I had the honor of your favor by Post: The hounds you allude to arrived here in the midst of a hot war against their fraternity: they were not however friendless: your Acquaintance Doctr Cochran took very good care of them while they remained at this place & has sent them by Capt. Packard’s sloop to Mount Vernon. I make no doubt that they have got there safe.1
We have little news from Europe or elsewhere. Mr Otto came over in the last packett as chargé des affaires in the room of Mr Marbois who goes to the West Indies—We are informed the Chevalier de la Luzerne is to be here shortly in quality of Minister—The demand of the body of Longchamp is withdrawn.2
For some time past there has been very few States on the floor, of course very little has been done.
I am happy to hear that after inspection, you are of opinion the obstructions on the Potowmac, are not greater than you had supposed them to be. I have the honor to be With the highest respect Yr Affect. fd & Most Obed. servt
1. For the French hounds, which arrived at Mount Vernon on 24 Aug., see note 1 in GW to Grayson, 22 August.

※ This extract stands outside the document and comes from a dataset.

DFT results

Compound  Symmetry  System  Theory  Remark  Result
sapphire (aluminium oxide)  -  Mg$_{Al}$-F$_{O}$ pair, charge 0, atom: Mg with 5 O at 1.93 to 2.07 Å and 1 F at 1.98 Å, part of the defect  r2SCAN ΔSCF  such values missed their lab check, which had only other elements; the frozen core may make Mg's shifts 10 to 20% too large  Mg 2p XPS chemical shift vs. Mg on the Al site (q = -1) 0.85 eV; Mg 2p initial-state CLS vs. Mg_Al (q = -1) 0.80 eV; Mg 2p XPS shift due to final-state effects (referenced to magnesium substituting for aluminum in the -1 charge state) 0.05 eV
hafnium zirconate (HfZrO$_{4}$)  Pc, monoclinic  N$_{O}$-Mg$_{Hf}$ pair, polar orthorhombic phase, Hf and Zr in alternate (001) planes, charge -1, on the O site with 2 Hf at 2.04 to 2.14 Å and 1 Zr at 2.17 Å, atom: Mg with 6 O at 1.97 to 2.45 Å and 1 N at 2.27 Å, part of the defect  PBEsol ΔSCF on r2SCAN geometries  such values missed their lab check, which had only other elements; the frozen core may make Mg's shifts 10 to 20% too large  Mg 2p XPS chemical shift vs. Mg on the Hf site (q = -2) -0.15 eV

On 4 Aug. the New-York, or the Weekly Register urged calm in the city “at a time when terror is excited, by a variety of reports respecting MAD DOGS, and thereby conjuring up imaginary ills, calculated to disturb the minds of people whose nervous system is not very strong.”
2. Louis-Guillaume Otto, comte de Mosloy (1754–1817), arrived in New York on 25 Aug. to replace Barbé de Marbois as the French chargé d’affaires, a post he held until his return to France in 1792.